The instrument cluster may be the first place you discover something is amiss. Like the other electronic components in the car, it tailors itself to the car according to the information in the ZCS, the information in its copy of the ZCS, since it is the keeper of the central code. If the cluster came from a car with a different engine, it may incorrectly display the fuel consumption or the engine rpm, for example. I gather, some people can and do live with that.

Having the false code in the cluster, however, may cause problems if you take the car to someone for repair. If they replace an electronic component to eliminate a fault, and then code it, they may fix the original fault but then find that replacing the part makes the car malfunction in some other way(s).

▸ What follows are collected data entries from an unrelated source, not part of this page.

Bi2Sc4O9 (No. 1); r²SCANh; clamped-ion dielectric permittivity ε(∞) 4.30; frequency of the lowest Γ-point optical mode 69 cm-1; frequency of the highest optical mode at the Γ point (LO–TO splitting included) 733 cm-1
Mg2HgTe3 (Imm2); HSEsol; clamped-ion dielectric permittivity ε(∞) 6.44; frequency of the lowest Γ-point optical mode 33 cm-1; frequency of the highest optical mode at the Γ point (LO–TO splitting included) 280 cm-1
In2S3 (R-3c); HSEsol; clamped-ion dielectric permittivity ε(∞) 7.52; frequency of the lowest Γ-point optical mode 66 cm-1; frequency of the highest optical mode at the Γ point (LO–TO splitting included) 353 cm-1; vs experiment: In2S3 (β, I41/amd): electronic permittivity 6.5 (300 K, n-type)
CaHfN2 (R-3m); r²SCANh; clamped-ion dielectric permittivity ε(∞) 7.37; frequency of the lowest Γ-point optical mode 129 cm-1; frequency of the highest optical mode at the Γ point (LO–TO splitting included) 641 cm-1
Y2VO5 (No. 15); HSE06, on the structure from r²SCAN+U; clamped-ion dielectric permittivity ε(∞) 3.79
Ca3Nb2O8 (No. 166); r²SCANh; clamped-ion dielectric permittivity ε(∞) 3.39; frequency of the lowest Γ-point optical mode -89 cm-1; frequency of the highest optical mode at the Γ point (LO–TO splitting included) 964 cm-1
GaGeTe (No. 166); DFT (r2SCAN); clamped-ion dielectric permittivity ε(∞) 10.40
cubic pyrochlore Cd2Nb2O7; hybrid DFT (HSE06); clamped-ion dielectric permittivity ε(∞) 5.23; frequency of the lowest Γ-point optical mode -123 cm-1; frequency of the highest optical mode at the Γ point (LO–TO splitting included) 906 cm-1
Cu2CdGeSe2S2 (C2); DFT (r2SCAN); clamped-ion dielectric permittivity ε(∞) 9.71; frequency of the lowest-lying optical mode 54 cm-1; frequency of the highest optical mode at the Γ point (LO–TO splitting included) 368 cm-1; refractive index for light polarised along the slowest principal axis 3.22; average Ge BEC 2.78 e
GeSiO4 (I-4); DFT (r2SCAN); clamped-ion dielectric permittivity ε(∞) 2.37; frequency of the lowest Γ-point optical mode 153 cm-1; frequency of the highest optical mode at the Γ point (LO–TO splitting included) 1116 cm-1
Li3TaO4 (No. 13); r²SCANh; clamped-ion dielectric permittivity ε(∞) 3.46; frequency of the lowest Γ-point optical mode 84 cm-1; frequency of the highest optical mode at the Γ point (LO–TO splitting included) 843 cm-1
KIO4 (I41/a); hybrid DFT (HSE06); clamped-ion dielectric permittivity ε(∞) 2.45; frequency of the lowest Γ-point optical mode 65 cm-1; frequency of the highest optical mode at the Γ point (LO–TO splitting included) 906 cm-1
MgTi2O2(PO4)2 (No. 14); r²SCAN0; clamped-ion dielectric permittivity ε(∞) 3.21; frequency of the lowest Γ-point optical mode 115 cm-1; frequency of the highest optical mode at the Γ point (LO–TO splitting included) 1270 cm-1
MgCd4Te5 (I-4m2); HSEsol; clamped-ion dielectric permittivity ε(∞) 6.61; frequency of the lowest Γ-point optical mode 31 cm-1; frequency of the highest optical mode at the Γ point (LO–TO splitting included) 284 cm-1
BiAl(BO3)2 (R-3); PBE0; clamped-ion dielectric permittivity ε(∞) 3.77; frequency of the lowest Γ-point optical mode 118 cm-1; frequency of the highest optical mode at the Γ point (LO–TO splitting included) 1408 cm-1
Ag2MgGeSe4 (No. 7); r²SCANh; clamped-ion dielectric permittivity ε(∞) 6.19; frequency of the lowest Γ-point optical mode 27 cm-1; frequency of the highest optical mode at the Γ point (LO–TO splitting included) 311 cm-1
fluorite CaF2; DFT (r2SCAN); clamped-ion dielectric permittivity ε(∞) 2.20; vs experiment: electronic permittivity 2.04
SrZnV2O7 (P21/c); r²SCAN+U; clamped-ion dielectric permittivity ε(∞) 3.76; frequency of the lowest Γ-point optical mode 41 cm-1; frequency of the highest optical mode at the Γ point (LO–TO splitting included) 1002 cm-1; lowest polar transverse optical phonon frequency ω_TO 41 cm-1; zero-frequency birefringence 0.507
La3Ga5SiO14 (P3); r²SCANh; clamped-ion dielectric permittivity ε(∞) 3.56; frequency of the lowest Γ-point optical mode 62 cm-1; frequency of the highest optical mode at the Γ point (LO–TO splitting included) 998 cm-1
zinc-blende BeTe; DFT (r2SCAN); clamped-ion dielectric permittivity ε(∞) 6.90; vs experiment: electronic permittivity 7 (zinc blende, 298 K, infrared reflection)
CuInSnSe4 (No. 82); DFT (r2SCAN); clamped-ion dielectric permittivity ε(∞) 9.21
Cd3O(OH)4 (No. 164); DFT (r2SCAN); clamped-ion dielectric permittivity ε(∞) 3.68
wurtzite-kesterite Ag2ZnSiS4; DFT (r2SCAN); clamped-ion dielectric permittivity ε(∞) 5.85
Nd3Ga5SiO14 (No. 143); DFT (r2SCAN); clamped-ion dielectric permittivity ε(∞) 3.71; frequency of the lowest Γ-point optical mode 81 cm-1; frequency of the highest optical mode at the Γ point (LO–TO splitting included) 985 cm-1; mean infrared-active phonon frequency 107 cm-1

If you are lucky and the cluster is also malfunctioning and the tech notices that, he might exclaim "You dingbat, this cluster is a used replacement that hasn't been re-coded!", code the cluster, and then recode the component. If he doesn't noticed, perhaps because the central code is wrong in a way that doesn't disturb the cluster, he may $pend some time in a state of confusion before he recognizes and corrects your sin of ommission.

Let us suppose I have convinced you to recode your salvaged instrument cluster. If the cluster is the keeper of the central code and you have swapped out the original, how will the new cluster get a copy of the old cluster's code? When a dealer swaps a cluster, they start with the old cluster in the car, hook up the DIS tester or MoDiC, read out the cluster's ZCS, install the new cluster and then write the old cluster's ZCS back to the new one. If the old cluster is so broken that the ZCS is unreadable, the tech either reads the code off a label under the rear seat bench and keys it in by hand -- or for later E36s, the MoDiC or DIS tester retrieves and uses a second copy of the ZCS stored in the EWS-II module.

Anyway, this story of the cluster, EWS and the central code seems more like dull book keeping to me than paranoia. It is like deciding how to write a message someone will read in 150 years time. Should I use a pencil or a ball point pen? (I believe the safer answer is a pencil because some inks fade.)

I have got to stop writing such long posts. I hope I have not been belaboring the obvious, and that you guys did not find this treatise uninteresting!